I assume the relative code is in https://github.com/dmlc/xgboost/blob/2fcc4f2886340e66e988688473a73d2c46525630/src/tree/updater_colmaker.cc#L381-L398:
int i;
const Entry *it;
const int align_step = d_step * kBuffer;
// internal cached loop
for (it = begin; it != align_end; it += align_step) {
const Entry *p;
for (i = 0, p = it; i < kBuffer; ++i, p += d_step) {
buf_position[i] = position_[p->index];
buf_gpair[i] = gpair[p->index];
}
for (i = 0, p = it; i < kBuffer; ++i, p += d_step) {
const int nid = buf_position[i];
if (nid < 0 || !interaction_constraints_.Query(nid, fid)) { continue; }
this->UpdateEnumeration(nid, buf_gpair[i],
p->fvalue, d_step,
fid, c, temp, evaluator);
}
}
I understand that cache miss rate would be high when the values do not fit into the cache and they are stored in non-contiguous memory locations.

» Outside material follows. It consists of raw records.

S2 -0.00229 0.00346 0.00427
S3 -0.00015 0.00368 -0.00284
S4 -0.00216 -0.00249 0.00486
S5 -0.00146 0.00083 -0.00467
S6 -0.00019 -0.00191 -0.00165
S7 -0.00482 -0.00228 0.00077
S8 -0.00036 0.00126 0.00024
S9 -0.07306 -0.03265 -0.13047
S10 0.00293 -0.00379 0.00457
S11 -0.00045 -0.00447 -0.00262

By using the buffer buf_gpair
, the values will then be fetched in a continuous way. What I don’t understand is the loop is still going over gpair
one by one, wouldn’t it creates the same amount of cache misses?
The paper mentioned a naive implementation of split enumeration introduces immediate read/write dependency between the accumulation and the non-continuous memory fetch operation.
I also found an early presentation suggest use prefetch to change the dependency to long range.
I have no ideas about the dependency impact here. Could anyone help me to understand the benefit of using the buffer? Really appreciate it!
Thanks,
JJ